A second commercial site in Woodlands Square was released yesterday, although experts do not foresee a buyer any time soon, given the huge supply of office space in the pipeline.
The 2.24ha, 99-year-leasehold plot, which is part of the development of Woodlands Regional Centre, is on the reserve list and comes with stringent conditions.
Its maximum permissible gross floor area (GFA) is 843,319 sq ft, of which at least 506,000 sq ft, or about 60 per cent, must go to office use.
A maximum of 86,111 sq ft may be for shops and food and beverage uses while at least 10,764 sq ft must be set aside for childcare.
Remaining GFA can be used for more office, serviced apartments or residential use. Small strata shops or offices will not be allowed.
Apart from any space for serviced apartments or residential use, the remaining GFA must be contained in not more than three strata lots, the Urban Redevelopment Authority (URA) said yesterday.
This is a departure from the nearby Woods Square, the first commercial site in Woodlands Regional Centre, which was awarded in April last year.
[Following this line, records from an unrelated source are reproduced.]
Simulation summary

When YBCO (YBa2Cu3O7) (-4.5% biaxial strain in the (010) plane) is calculated with SevenNet-0 (machine-learned potential), the V/N is 13.0 A^3/atom. In experiments on unstrained YBa2Cu3O7 (Pmmm), the volume is 13.30 Å³/atom (diffraction).

When ordered AlSb0.5As0.5 (space group R3m) (-2.4% equibiaxial strain in (0001)) is calculated with PET-OMat-S (machine-learned potential), the V/N is 25.9 A^3/atom.

When TaMo3CN (space group Cm) (+2.25% equibiaxial strain in (001)) is calculated with DFT-PBEsol, the V/N is 12.6 A^3/atom.

When Zr2CN (space group R-3m) (-1.5% equibiaxial strain in (0001)) is calculated with PET-OMAD-S (machine-learned potential), the V/N is 12.0 A^3/atom.

When TaPt2Si3 (space group Pmc21) is calculated with PET-OMat-S (machine-learned potential), the V/N is 15.5 A^3/atom.

When ordered Sc0.6In0.4N (space group I4/mmm) is calculated with PET-OMAD-S (machine-learned potential), the V/N is 11.7 A^3/atom.

We ran DFT (LDA) on MgZn2O3 (space group P3m1) and found that its V/N is 11.5 A^3/atom.

We ran PBE+D3(BJ) on 1T-tantalum disulfide and found that its V/N is 18.5 A^3/atom. Experiment gives TaS2 (Fmm2) a volume of 35.06 Å³/atom (diffraction).

When La2NiAlO6 (space group C2/m) is calculated with DFT-PBE, the V/N is 11.5 A^3/atom.

We ran rSCAN on wurtzite GaN (space group P63mc) and found that its V/N is 11.7 A^3/atom. As measured, it has a volume of 11.52 Å³/atom (diffraction).

When B2NSb (space group Amm2) is calculated with PBE+D3(BJ), the V/N is 13.5 A^3/atom.

When TaPO (space group P21/c) is calculated with MACE-MPA-0 (machine-learned potential), the V/N is 14.4 A^3/atom.

We ran SevenNet-l3i5 (machine-learned potential) on ZnSiPAs (space group R3m) (-2% equibiaxial strain in (0001)) and found that its V/N is 20.4 A^3/atom.

When Pt6TiSi2 (space group P-6) (external pressure of 9 GPa) is calculated with DFT-PBEsol, the V/N is 14.2 A^3/atom.

When ordered Sn0.5Ge0.5 (space group P63mc) is calculated with GFN1-xTB (tight binding), the V/N is 28.3 A^3/atom.

When PtNi6CuAl8 (space group Pmmm) (uniaxial strain ε = -1% along [001]) is calculated with PET-OMat-S (machine-learned potential), the V/N is 12.5 A^3/atom.

We ran r2SCAN+D3(BJ) on ScHO2 (space group Cmc21) (external pressure of 2 GPa) and found that its V/N is 10.2 A^3/atom.

We ran rVV10 on WHf3Se5Te3 (space group P3m1) and found that its V/N is 26.5 A^3/atom.

When SmBCO (samarium barium copper oxide) (-1.2% equibiaxial strain in (001)) is calculated with MACE-MPA-0 (machine-learned potential), the V/N is 13.8 A^3/atom. Measurements on unstrained Ba2SmCu3O7 (Pmmm) find a volume of 13.57 Å³/atom (diffraction).

We ran PBEsol+D3 on CdHgSSe (space group P3m1) (uniaxial strain ε = +0.8% along [0001]) and found that its V/N is 25.6 A^3/atom.

We ran DFT-PBE on KAgN2O4 (space group Cm) and found that its V/N is 19.1 A^3/atom.

We ran rev-vdW-DF2 on TaReS4 (space group P-6m2) and found that its V/N is 18.5 A^3/atom.

We ran DFT-r2SCAN on ordered Ga0.5Al0.5N (space group P3m1) (-1% equibiaxial strain in (0001)) and found that its V/N is 10.9 A^3/atom.

When CdSnO2 (space group P4mm) (external pressure of 0.5 GPa) is calculated with PBE+D3(BJ), the V/N is 16.6 A^3/atom.

When TaWCo3Cu (space group R3m) (+0.5% equibiaxial strain in (0001)) is calculated with DFT-PBE, the V/N is 12.7 A^3/atom.

When SnC3 (space group P-6m2) is calculated with PET-OMat-S+D3(BJ) (machine-learned potential), the V/N is 15.5 A^3/atom.

We ran DFT-r2SCAN on Pt3NiGe2Si2 (space group Pm) (+3% equibiaxial strain in (100)) and found that its V/N is 15.5 A^3/atom.

When TiTaSiGe (space group Pmmm) (+2% equibiaxial strain in (001)) is calculated with DFT-r2SCAN, the V/N is 16.1 A^3/atom.

We ran DFT-r2SCAN on AuAgZn2 (space group Fm-3m) and found that its V/N is 15.5 A^3/atom. Measurements on AuAgZn2 (Fm-3m) find a volume of 15.60 Å³/atom (diffraction).

When ZrNb5N6 (space group P-6m2) is calculated with PET-MAD-S 1.6 (machine-learned potential), the V/N is 10.9 A^3/atom.

We ran DFT-r2SCAN on InGa2AlAs4 (space group R3m) and found that its V/N is 24.2 A^3/atom.

We ran MACE-MPA-0 (machine-learned potential) on PZT 50/50 (space group Pmm2) (+0.75% equibiaxial strain in (010)) (remark: doubtful: it relaxed to a cell whose proportions differ from the given one's by over 8%) and found that its V/N is 14.9 A^3/atom.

Simulation summary

Q: What does HSE06 hybrid DFT give for the (110) facet of MgTi<sub>2</sub>Nb [P4/mmm, No. 123] (11.7 Å thick)?
A: The density of states within about 0.2 eV of the Fermi energy is 0.916 states/eV per atom.

Q: What does r2SCAN meta-GGA give for Ga substituting for Pb in PbRu2TiO6 [R3] (1 in 4)?
A: The density of states within about 0.4 eV of the Fermi energy is 0.363 states/eV per atom, the spin polarization near E<sub>F</sub> is -59.15 %, the total spin magnetic moment of the cell is 7 μB and the maximum spin magnetic moment on a single atom is 0.677 μB.

Task: estimate the TM result for a niobium-for-tungsten substitution (Nb<sub>W</sub>) (site 1 of 5) in ordered WGe<sub>0.2</sub>Si<sub>1.8</sub> [I4mm, No. 107] (Nb doping level: 20%).
Answer: density of states within about 0.4 eV of the Fermi energy 0.189 states/eV per atom

Task: estimate the MS-B86bl result for the (110) facet of TiWB<sub>2</sub> [Amm2, No. 38] (4.4 Å thick).
Answer: work function 4.30 eV

Q: What does WC give for Sc6AlGaO2 [Fmmm] (remark: doubtful: it includes the strain energy of another functional's geometry)?
A: The excess enthalpy over a mechanical mixture of Pmmm Sc<sub>3</sub>GaO and Pmmm Sc<sub>3</sub>AlO is 1.893 meV/atom.

Q: What does TM give for a tin-for-bismuth substitution (Sn<sub>Bi</sub>) in KLi<sub>6</sub>BiO<sub>6</sub> [R-3m, No. 166] (site fraction 1/4) (remark: doubtful: it includes the strain energy of another functional's geometry)?
A: The substitution energy E<sub>sub</sub> is -0.59 eV.

Q: What does HSEsol give for the (100) surface of CaVAs2O8 [C2/m] (4.0 Å film)?
A: The ionization potential (IP) is 6.55 eV.

Task: estimate the HSE06+D3(BJ) result for a two-dimensional crystal of Hf<sub>3</sub>V<sub>2</sub>S<sub>10</sub> [C2/m, No. 12] (2-layer-thick film).
Answer: net magnetic moment μ 0.13 Bohr magnetons per atom

Task: estimate the GGA-PBEsol result for the (111) facet of Mg<sub>6</sub>Ga<sub>2</sub>N [Fm-3m, No. 225] (19.8 Å thick).
Answer: work function 3.88 eV

Task: estimate the AM05 result for Cs<sub>2</sub>Rb<sub>4</sub>Au<sub>6</sub>Sb<sub>3</sub>As [Pm, No. 6] (remark: doubtful).
Answer: electron effective mass 0.34 m_0

Task: estimate the DFT-LDA result for a neutral Ta-on-Cu antisite in Ta3Cu [Pm-3n] (32-atom cell).
Answer: density of states within about 0.4 eV of the Fermi energy 0.996 states/eV per atom

Task: estimate the PET-OMat-S (machine-learned potential) result for the (100) facet of HgS [Pmmn, No. 59] (4.2 Å thick).
Answer: surface energy per unit area 0.10 J m-2

Task: estimate the GGA-PBEsol result for the neutral gallium vacancy (V<sub>Ga</sub>) (site 5 of 8) in Ga<sub>8</sub>PAs<sub>4</sub>Sb<sub>3</sub> [R3m, No. 160] (supercell size: 48 atoms, reference: pure elements).
Answer: energy of formation 1.13 eV

Q: What does PET-OMat-S (machine-learned potential) give for AgCuAl<sub>2</sub>Te<sub>4</sub> [I-42m, No. 121]?
A: The heat of formation is -0.34 eV per atom.

Q: What does HSE06 hybrid DFT give for a neutral cadmium antisite on the barium site (Cd<sub>Ba</sub>) in double perovskite Ba<sub>2</sub>CdTeO<sub>6</sub> (supercell size: 30 atoms, reference: pure elements) (remark: doubtful: it includes the strain energy of another functional's geometry)?
A: The energy of formation is 6.24 eV.

Task: estimate the rVV10 result for a neutral Se vacancy (6-fold site) in Zr5P2Se4 [C2/m] (33-atom cell).
Answer: mean outward relaxation of the nearest neighbours around the defect 0.013 Å and largest displacement magnitude among host-lattice atoms 0.082 Å

Q: What does GGA-PBEsol give for the (110) facet of Sc<sub>2</sub>HfIr<sub>3</sub> [P4/mmm, No. 123] (8.8 Å thick) (remark: doubtful)?
A: The density of states within about 0.2 eV of the Fermi energy is 0.693 states/eV per atom.

Q: What does MEAM (force field) give for the (110) facet of CoFe [Pm-3m, No. 221] (9.9 Å thick)?
A: The surface energy per unit area is 2.48 J m-2.

Task: estimate the r2SCAN meta-GGA result for Hf<sub>8</sub>Ti<sub>4</sub>Os<sub>3</sub>Ru [I4/mmm, No. 139] (remark: doubtful: the cell and its end members may not have kept one structure).
Answer: excess enthalpy over a mechanical mixture of P4/mmm Hf<sub>2</sub>TiRu and P4/mmm Hf<sub>2</sub>TiOs -0.815 meV/atom

Task: estimate the GGA-PBEsol result for Co4Ni2Al9 [R3].
Answer: density of states within about 0.4 eV of the Fermi energy 0.625 states/eV per atom and excess enthalpy over a mechanical mixture of P-3m1 Co<sub>2</sub>Al<sub>3</sub> and P-3m1 Ni<sub>2</sub>Al<sub>3</sub> -2.772 meV/atom

Task: estimate the r2SCAN meta-GGA result for Ni substituting for Nb in B-Nb2O5 [C2/c] (1 in 8).
Answer: calculated HOMO-LUMO gap 1.037 eV

Q: What does GGA-PBEsol give for a (010) thin film of ScZrZn<sub>2</sub> (t<sub>film</sub> ≈ 14 Å, surface ∥ parent {110}_cubic, outermost Sc → Lu)?
A: The avg. NN distance r<sub>NN</sub> is 2.809 Å, the height difference Δz between the highest and lowest atoms is 12.06 Å and the substituent–host nearest-neighbor distance in the film is 2.961 Å.

Task: estimate the GGA-PBEsol result for NbPtAu [Cmcm, No. 63].
Answer: volume 16.1 Å³ per atom

Task: estimate the vdW-DF-cx result for a fluorine-for-oxygen substitution (F<sub>O</sub>) (6-fold site) in tetragonal SrTiO<sub>3</sub> [I4/mcm, No. 140] (site fraction 1/24).
Answer: calculated largest E<sub>g</sub> near the Fermi energy 2.004 eV and calculated HOMO-LUMO gap 0.000 eV
When SrTiO3 (perovskite, I4/mcm) is measured, the band gap is 3.25 eV (single crystal, 8 K, time-gated photoluminescence).

Q: What does GGA-PBEsol give for the neutral oxygen interstitial (O<sub>i</sub>) in MnNi<sub>6</sub>Zn [P-6m2, No. 187] (24-site supercell)?
A: The density of states within about 0.4 eV of the Fermi energy is 1.089 states/eV per atom, the spin polarization near E<sub>F</sub> is -9.54 %, the total spin magnetic moment of the cell is 15.98 μB and the maximum spin magnetic moment on a single atom is 3.012 μB.

Task: estimate the GGA-PBEsol result for Zn2Hg2SSeTe2 [Pmm2].
Answer: excess enthalpy over a mechanical mixture of P-4m2 Zn<sub>4</sub>SSeTe<sub>2</sub> and P-4m2 Hg<sub>4</sub>SSeTe<sub>2</sub> 13.73 meV/atom

Q: What does r2SCAN meta-GGA give for the (001) facet of GdVO<sub>4</sub> [I4<sub>1</sub>/a, No. 88] (5.6 Å thick)?
A: The ionization potential (IP) is 7.45 eV.

Q: What does HISS give for the (100) facet of Cs<sub>3</sub>AgF<sub>4</sub> [Immm, No. 71] (10.1 Å thick)?
A: The calculated energy band gap is 3.73 eV.

Task: estimate the HSE03 result for the (11-20) facet of VNiGa [P-6m2, No. 187] (10.1 Å thick) (remark: doubtful: it includes the strain energy of another functional's geometry).
Answer: surface energy per unit area 2.16 J m-2

Task: estimate the r2SCAN+rVV10 result for Ge2STe [Pmc21].
Answer: volume 24.9 Å³ per atom

Task: estimate the GGA-PBEsol result for a neutral Mn-on-Pd antisite (site 3 of 5) in MnPd14Ga [P4/mmm] (32-atom cell, from the pure elements).
Answer: energy of formation -0.53 eV

Task: estimate the r2SCAN+D3(BJ)-ATM result for a two-dimensional crystal of HfZrS<sub>2</sub>Se<sub>2</sub>.
Answer: calculated largest E<sub>g</sub> near the Fermi energy 1.171 eV and calculated HOMO-LUMO gap 1.171 eV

The slightly smaller plot was sold for about $634 million, or $906 per sq ft per plot ratio (psf ppr) and is being developed by a consortium comprising Far East Organization, Far East Orchard and Sekisui House.
"Developers interested in this site are likely to watch closely the take-up at (Woods Square)... A strong take-up rate is likely to whet the appetite of developers," said Mr Nicholas Mak, SLP International executive director.
Reserve sites are triggered for sale once an acceptable initial bid is received but the high level of new office supply expected to hit the market over the next few years means the plot is not expected to attract buyers soon, experts said.
The site could go for about $710 million to $784 million, or $842 to $930 psf ppr, say market watchers.
When fully developed over the next 10 to 15 years, the northern gateway is to have about 7.53 million sq ft of commercial space and offer about 100,000 new jobs, the URA said.